Queer Noises 1961-1978: From the Closet to the Charts
Jon Savage’s inspired new compilation Queer Noises 1961-1978 (From the Closet to the Charts) is a labour of love, a celebration, a story of resistance and personal triumphs and an exercise in setting music history less straight. Its 24 tracks from the UK and USA of music with ‘explicit or fairly implicit queer themes’ are arranged in a chronological order, a long, hard-earned fade-out that culminates with Sylvester’s You Make Me Feel (Mighty Real) (1978). Musically it has a little bit of everything from cabaret, spoken word, Beat, Soul, Mod, Country, Psychedelic rock, Disco (of course), and yes, even some Punk.

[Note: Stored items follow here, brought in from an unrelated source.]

Q: What does ML-r2SCAN+rVV10 with HSE06 band edges give for a Pm-3m TbMg (110)/Pm-3m K$_{3}$OI (100) stack (remark: this method failed a lab check; 4f levels left out)?
A: The Schottky barrier Φ$_{n}$ is -0.2 eV.

Q: What does ML-HSE06 + spin-orbit coupling give for the junction between InP and InP$_{0.125}$As$_{0.875}$ (substrate: In$_{0.3125}$Al$_{0.6875}$Sb(001)) (remark: this method failed a lab check)?
A: The valence band discontinuity ΔE$_{v}$ (positive if higher in InP) is -0.2 eV.

Q: What does ML-r2SCAN+rVV10 give for Be and Ga on each other's sites in BeGa2Se4 (I-42m) (charge: 0)?
A: The antisite pair formation energy (nearby sites) is 0.5 eV.

Q: What does ML-DFT (r2SCAN) give for the neutral barium vacancy (VBa) in Pd$_{4}$Ba (I4/mmm) (barium chemical potential at its upper limit)?
A: The formation enthalpy is 4.5 eV.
Within ML-r2SCAN, La<sub>2</sub>Mg<sub>2</sub>Zn (space group C2/c, no. 15) is found to have a plasmonic quality factor −ε<sub>1</sub>/ε<sub>2</sub> at 633 nm of 0.47. Zr<sub>2</sub>TiIn<sub>3</sub>Cu<sub>2</sub> (space group P4/mmm, no. 123) was studied in ML-r2SCAN, where its plasmonic quality factor −ε<sub>1</sub>/ε<sub>2</sub> at 633 nm equals 0.00. MgPt7Ge2 (space group I4/mmm) was studied in ML-r2SCAN, where its plasmonic quality factor −ε<sub>1</sub>/ε<sub>2</sub> at 633 nm equals 0.21. Within ML-r2SCAN, Mn<sub>2</sub>GeSn (space group Pmmn, no. 59) is found to have a plasmonic quality factor −ε<sub>1</sub>/ε<sub>2</sub> at 633 nm of 0.18. MgMnNiRh (space group F-43m, no. 216) was studied in ML-r2SCAN, where its plasmonic quality factor −ε<sub>1</sub>/ε<sub>2</sub> at 633 nm equals 0.29. MnAg<sub>6</sub>Sn (space group P4/mmm, no. 123) was studied in ML-r2SCAN, where its plasmonic quality factor −ε<sub>1</sub>/ε<sub>2</sub> at 633 nm equals 1.38. CaAu<sub>4</sub>Sn (space group C2/m, no. 12) was studied in ML-r2SCAN, where its plasmonic quality factor −ε<sub>1</sub>/ε<sub>2</sub> at 633 nm equals 0.80. Within ML-r2SCAN, SrMn<sub>2</sub>Ge (space group Pmma, no. 51) is found to have a plasmonic quality factor −ε<sub>1</sub>/ε<sub>2</sub> at 633 nm of 0.02. Within ML-r2SCAN, Cu<sub>2</sub>InGa<sub>8</sub> (space group C2/m, no. 12) is found to have a plasmonic quality factor −ε<sub>1</sub>/ε<sub>2</sub> at 633 nm of 0.85. Within ML-r2SCAN+rVV10, K2SnBi (space group Pbcm) is found to have a plasmonic quality factor −ε<sub>1</sub>/ε<sub>2</sub> at 633 nm of 0.00. Ga<sub>2</sub>Co<sub>3</sub>Si<sub>6</sub>B<sub>4</sub>Pt (space group Pm, no. 6) was studied in ML-r2SCAN, where its plasmonic quality factor −ε<sub>1</sub>/ε<sub>2</sub> at 633 nm equals 0.03. ScMo<sub>3</sub> (space group Pm-3n, no. 223) was studied in ML-r2SCAN, where its plasmonic quality factor −ε<sub>1</sub>/ε<sub>2</sub> at 633 nm equals 0.25. Within ML-r2SCAN, Hf<sub>2</sub>RhCuGa<sub>4</sub> (space group P-4m2, no. 115) is found to have a plasmonic quality factor −ε<sub>1</sub>/ε<sub>2</sub> at 633 nm of 0.07. Within ML-r2SCAN, ScZn<sub>2</sub> (space group Cmcm, no. 63) is found to have a plasmonic quality factor −ε<sub>1</sub>/ε<sub>2</sub> at 633 nm of 0.43. Sr<sub>2</sub>Zn<sub>5</sub>In<sub>4</sub>Pd<sub>7</sub> (space group P4<sub>2</sub>/nmc, no. 137) was studied in ML-r2SCAN, where its plasmonic quality factor −ε<sub>1</sub>/ε<sub>2</sub> at 633 nm equals 1.03. Te2Au6S (space group Pnma) was studied in ML-r2SCAN, where its plasmonic quality factor −ε<sub>1</sub>/ε<sub>2</sub> at 633 nm equals 0.01. Within ML-r2SCAN, Cu4Au3Pd (space group Immm) is found to have a plasmonic quality factor −ε<sub>1</sub>/ε<sub>2</sub> at 633 nm of 0.84. MgAl<sub>12</sub>CoSn<sub>7</sub>Sb<sub>3</sub> (space group C2/m, no. 12) was studied in ML-r2SCAN, where its plasmonic quality factor −ε<sub>1</sub>/ε<sub>2</sub> at 633 nm equals 0.05. Cr2Al (space group P-3m1) was studied in ML-r2SCAN, where its plasmonic quality factor −ε<sub>1</sub>/ε<sub>2</sub> at 633 nm equals 0.01. Hf<sub>3</sub>Pd<sub>7</sub>Ge<sub>4</sub> (space group C2/m, no. 12) was studied in ML-r2SCAN, where its plasmonic quality factor −ε<sub>1</sub>/ε<sub>2</sub> at 633 nm equals 0.01. OMgPtGa (space group F-43m, no. 216) was studied in ML-r2SCAN, where its plasmonic quality factor −ε<sub>1</sub>/ε<sub>2</sub> at 633 nm equals 0.47. Within ML-r2SCAN, Al4CuAg10Ir (space group I4/mmm) is found to have a plasmonic quality factor −ε<sub>1</sub>/ε<sub>2</sub> at 633 nm of 0.91. FeRhCoCu (space group F-43m, no. 216) was studied in ML-r2SCAN, where its plasmonic quality factor −ε<sub>1</sub>/ε<sub>2</sub> at 633 nm equals 0.20. Within ML-r2SCAN, Ca<sub>6</sub>Hf<sub>2</sub>MgZn<sub>14</sub>Pt<sub>8</sub> (space group P2<sub>1</sub>/m, no. 11) is found to have a plasmonic quality factor −ε<sub>1</sub>/ε<sub>2</sub> at 633 nm of 0.50. Within ML-r2SCAN, CeMg<sub>6</sub>Zn<sub>7</sub>Co (space group P1, no. 1) is found to have a plasmonic quality factor −ε<sub>1</sub>/ε<sub>2</sub> at 633 nm of 0.53. Within ML-r2SCAN, Pt9AgGa2 (space group P4/mmm) is found to have a plasmonic quality factor −ε<sub>1</sub>/ε<sub>2</sub> at 633 nm of 0.16. Within ML-r2SCAN, Mg2Rh3B2 (space group Cmmm) is found to have a plasmonic quality factor −ε<sub>1</sub>/ε<sub>2</sub> at 633 nm of 0.15. Within ML-r2SCAN, Ho2Pu3Ir6 (space group C2/m) is found to have a plasmonic quality factor −ε<sub>1</sub>/ε<sub>2</sub> at 633 nm of 0.05. CaYMgAl (space group F-43m, no. 216) was studied in ML-r2SCAN, where its plasmonic quality factor −ε<sub>1</sub>/ε<sub>2</sub> at 633 nm equals 0.04. ZrPd<sub>4</sub>P<sub>2</sub> (space group P4<sub>2</sub>/mnm, no. 136) was studied in ML-r2SCAN, where its plasmonic quality factor −ε<sub>1</sub>/ε<sub>2</sub> at 633 nm equals 0.19. Within ML-r2SCAN, SNiCu2 (space group I-4m2) is found to have a plasmonic quality factor −ε<sub>1</sub>/ε<sub>2</sub> at 633 nm of 0.12. Within ML-r2SCAN, NbTiC (space group P3m1, no. 156) is found to have a plasmonic quality factor −ε<sub>1</sub>/ε<sub>2</sub> at 633 nm of 0.00.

Diversity is the key. Fly-by-night labels for the Queer scene, such as the rediscovered LA label ‘Camp’, originally released about half of the tracks. The early section of the CD is peppered with Drag show sarcasm, vicious wit, innuendo and double entendre. (Take, for example, Mr. Jean Fredericks’ towering falsetto: ‘Your fairy days have ended when your wand has started bending, no one loves a fairy when she’s old.’) It’s all about being (or getting) frank; lyrics do make a big difference. Of course, it’s not always about audio brilliance but the selection is full of gems. Highlights are The Kinks See My Friend (1965) with its progressive Indian drones, the freaked-out country rock sound of Curt Boettcher’s Astral Cowboy (1969) and the Tornandos’ Do You Come Here Often (1966), produced by Joe Meek – an organ instrumental with a surprise fade-out of bitchy chat in a toilet that is amazing to hear on an EMI release. (‘I’ll see you down at the Dilly/Not if I see you first.’) There’s not much ‘real woman’ on the compilation but the sleeve notes to Polly Perkins’ sexy Coochy Coo (1973) from the album ‘Liberated Woman’, which includes the line ‘liberation for woman means society crumbling, marriage ruined, children left to go their own scenes, men losing their hold on the purse strings and bedclothes, women fancying other women’, almost single-handedly makes up for this. Similarly radical is LA rent-boy punk Black Randy with lyrics that include: ‘Schools and factories make me sick, I’d rather stand here and sell my dick.’ In contrast there are tracks by forgotten singer songwriter Michael Cohen – the raw and chokingly emotional Bitterfeast (1973), a folky piano ballad based on a Leonard Cohen poem; and a lost classic, or The Miracles’ sunny and affirming Ain’t Nobody Straight in LA (1975): ‘Homosexuality is part of society’. Revealing how gender and musical genre bending might go hand in hand in a time when George Michael still has to explain what he’s doing at Hampstead Heath, and ‘gay’ is routinely used as an insult, this compilation is not just a joy to listen to, but a necessary and intelligent piece of activism.